The legacy formats of parametrization, namely {variable}, and $variable from ipython-sql have been deprecated. :variable is turned off by default but can be enabled with %config SqlMagic.named_parameters (requires jupysql>=0.9).

Parametrization via {{variable}}#

JupySQL supports variable expansion in the form of {{variable}}. This allows the user to write a query with placeholders that can be replaced by variables dynamically.

The benefits of using parametrized SQL queries are:

  • They can be reused with different values and for different purposes.

  • Such queries can be prepared ahead of time and reused without having to create distinct SQL queries for each scenario.

  • Parametrized queries can be used with dynamic data also.

Let’s load some data and connect to the in-memory DuckDB instance:

%load_ext sql
%sql duckdb://
%config SqlMagic.displaylimit = 3
from pathlib import Path
from urllib.request import urlretrieve

if not Path("penguins.csv").is_file():
    urlretrieve(
        "https://raw.githubusercontent.com/mwaskom/seaborn-data/master/penguins.csv",
        "penguins.csv",
    )

The simplest use case is to use a variable to determine which data to filter:

Data filtering#

sex = "MALE"
%%sql
SELECT *
FROM penguins.csv
WHERE  sex = '{{sex}}'
Running query in 'duckdb://'
species island bill_length_mm bill_depth_mm flipper_length_mm body_mass_g sex
Adelie Torgersen 39.1 18.7 181 3750 MALE
Adelie Torgersen 39.3 20.6 190 3650 MALE
Adelie Torgersen 39.2 19.6 195 4675 MALE
ResultSet : to convert to pandas, call .DataFrame() or to polars, call .PolarsDataFrame()
Truncated to displaylimit of 3
If you want to see more, please visit displaylimit configuration

Note that we have to add quotes around {{sex}}, since the literal is replaced.

{{variable}} parameters are not limited to WHERE clauses, you can use them anywhere:

dynamic_limit = 5
dynamic_column = "island, sex"
%sql SELECT {{dynamic_column}} FROM penguins.csv LIMIT {{dynamic_limit}}
Running query in 'duckdb://'
island sex
Torgersen MALE
Torgersen FEMALE
Torgersen FEMALE
ResultSet : to convert to pandas, call .DataFrame() or to polars, call .PolarsDataFrame()
Truncated to displaylimit of 3
If you want to see more, please visit displaylimit configuration

SQL generation#

Note

We use jinja to parametrize queries, to learn more about the syntax, check our their docs.

Since there are no restrictions on where you can use {{variable}} you can use it to dynamically generate SQL if you also use advanced control structures.

Let’s look at generating SQL queries using a {% for %} loop.
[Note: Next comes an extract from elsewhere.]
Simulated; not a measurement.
{"formula": "CsCeTeCl2", "space_group": "Cmcm", "property": "relaxed structure and formation energy", "method": {"name": "r²SCAN+rVV10", "program": "dft"}, "notes": ["A learned potential took the relaxation's first steps, and DFT finished it. No distortion of lower symmetry was looked for, except any that an order of spins or orbitals brings, so the crystal may be unstable against one.", "The values with spin–orbit coupling rest on a further run, with no atom moved and the spins started along c. All the others leave it out.", "The hull is built from a list of measured and predicted phases of these elements, in the same method. Most of those were relaxed by a learned potential and then loosely by DFT, which in a few left the potential's cell as it was.", "The formation energy is relative to bcc Cs, fcc Ce, trigonal Te and Cl₂ molecules.", "Our list of phases has no other structure of this formula, so none was compared.", "r²SCAN leaves the 4f electron of trivalent Ce at the Fermi level, which can make an insulator a metal. A partly filled 4f shell has several states in r²SCAN, and a calculation can end in one that is up to 0.1 eV per atom above the lowest.", "Its gap is called direct or indirect in the zone of the magnetic cell, which is twice as large as the crystal's primitive cell and folds its bands.", "Beside the open 4f shell of trivalent Ce, Eu or Yb, the gap in r²SCAN+rVV10 usually opens at the 4f levels, and was 4 to 8 times too narrow in our tests on five oxides.", "r²SCAN+rVV10 can choose the wrong magnetic order, or give one to a crystal that really has none.", "The moment on Ce is the spin alone, without the orbital moment, which opposes the spin and is usually larger."], "values": {"formation_energy_eV_per_atom": -2.211, "energy_above_hull_meV_per_atom": 67, "cohesive_energy_eV_per_atom": 4.26, "band_gap_eV": 0.52, "gap_is_direct": true, "least_direct_gap_eV": 0.52, "density_g_per_cm3": 4.11, "volume_Å3_per_atom": 38.07, "magnetic_order": "antiferromagnetic", "kind_of_order_is_decided_in_this_method": true, "net_moment_μB_per_formula_unit": 0.0, "formation_energy_with_spin_orbit_eV_per_atom": -2.208, "band_gap_with_spin_orbit_eV": 0.47, "dimensions_of_bonding": 3, "is_polar": false, "nearest_neighbours_Å": {"Ce–Cl": 2.72, "Ce–Te": 3.23, "Cs–Cl": 3.39}, "neighbours": {"Cs": "6 Cl (2 at 3.39 and 4 at 3.41 Å) and 1 Te at 4.06 Å", "Ce": "2 Cl at 2.72 Å (180° apart) and 4 Te at 3.23 Å [CeCl₂Te₄ octahedron]", "Te": "4 Ce at 3.23 Å and 1 Cs at 4.06 Å", "Cl": "1 Ce at 2.72 Å and 3 Cs (1 at 3.39 and 2 at 3.41 Å)"}, "lowest_mixture_of_other_formulas": [{"formula": "Cs2CeCl5", "space_group": "Pnma", "share_of_atoms": 0.64, "formation_energy_eV_per_atom": -2.596, "structure_is_by_analogy": true}, {"formula": "Ce2Te3", "space_group": "Pnma", "share_of_atoms": 0.2, "formation_energy_eV_per_atom": -1.74, "structure_is_from": "the Materials Project"}, {"formula": "CsCeTe2", "space_group": "R-3m", "share_of_atoms": 0.16, "formation_energy_eV_per_atom": -1.679, "structure_is_by_analogy": true}], "energy_above_that_mixture_meV_per_atom": 67}, "structure": {"cell": {"a": 4.568, "b": 18.215, "c": 9.151}, "sites": [["Cs", "4c", 0, 0.2815, 0.25], ["Ce", "4a", 0, 0, 0], ["Te", "4c", 0, 0.5041, 0.25], ["Cl", "8f", 0, 0.149, 0.5109]], "relaxed_in": "r²SCAN+rVV10", "before_relaxation": {"source": "a calculated one from the Alexandria database", "space_group": "Cmcm", "cell": {"a": 4.602, "b": 18.764, "c": 9.046}, "sites": [["Cs", "4c", 0, 0.2855, 0.25], ["Ce", "4a", 0, 0, 0], ["Te", "4c", 0, 0.5007, 0.25], ["Cl", "8f", 0, 0.1452, 0.5031]]}}, "notes_on_the_results": {"notes": ["Through its 4 Te and 2 Cl, Ce shares edges with 4 Ce, and corners with 4 Ce (Ce–Te–Ce 177°). That count leaves out Cs."], "on_the_method": {"known_error": "On compounds with a large volume per atom in our tests, it missed measured formation enthalpies by 0.06 eV per atom and volumes by 1.7% on average. Its competing phases and elements may have used any of our builds. Put on one zero, their energies agreed within 0.13 meV per atom in nine of ten, but about one magnetic run in fifty ended in another state."}}, "run_times": {"relaxation_and_ground_state": ["The learned potential PET-MAD, first guess at the structure, which DFT may not use (10 atoms): 12 s on 4 vCPUs (AMD EPYC).", "r²SCAN+rVV10 single point, 4 runs (10 atoms, spin-polarised): from 78 s (40 k-points, light settings) to 4.1 min (24 k-points) on 4 vCPUs (Intel Xeon), summing to 9.0 min.", "r²SCAN+rVV10 single point, 8 runs (spin-polarised): from 31 s (20 atoms, 20 k-points, light settings) to 1.9 min (10 atoms, 128 k-points) on 16 vCPUs (Intel Xeon), summing to 8.2 min.", "r²SCAN+rVV10 relaxation, 4 runs (spin-polarised): from 1.9 min (10 atoms, 108 k-points, 2 steps) to 7.3 min (20 atoms, 72 k-points, 2 steps) on 16 vCPUs (Intel Xeon), summing to 17 min.", "r²SCAN+rVV10 single point (10 atoms, 40 k-points, light settings): 13 s on 4 vCPUs (Intel Xeon).", "r²SCAN+rVV10 single point with band energies, 3 runs (20 atoms, spin-polarised): from 2.6 min (3×3×3 k-mesh, bands at 13 k-points) to 7.5 min (72 k-points, bands at 89 k-points) on 16 vCPUs (Intel Xeon), summing to 17 min.", "r²SCAN+rVV10+SOC single point with band energies (20 atoms, 3×3×3 k-mesh, bands at 13 k-points): 23 min on 16 vCPUs (Intel Xeon).", "Together these used 18 vCPU-hours."]}}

First, we’ll create a set of unique sex values. This is required since the dataset contains samples for which sex couldn’t be determined (null).

sex = ("MALE", "FEMALE")

Then, we’ll set a list of islands of interest, and for each island calculate the average body_mass_g of all penguins belonging to that island.

%%sql --save avg_body_mass
{% set islands = ["Torgersen", "Biscoe", "Dream"] %}
select
    sex,
    {% for island in islands %}
    avg(case when island = '{{island}}' then body_mass_g end) as {{island}}_body_mass_g,
    {% endfor %}
from penguins.csv
where sex in {{sex}}
group by sex 
Running query in 'duckdb://'
sex Torgersen_body_mass_g Biscoe_body_mass_g Dream_body_mass_g
MALE 4034.782608695652 5104.518072289156 3987.0967741935483
FEMALE 3395.8333333333335 4319.375 3446.311475409836
ResultSet : to convert to pandas, call .DataFrame() or to polars, call .PolarsDataFrame()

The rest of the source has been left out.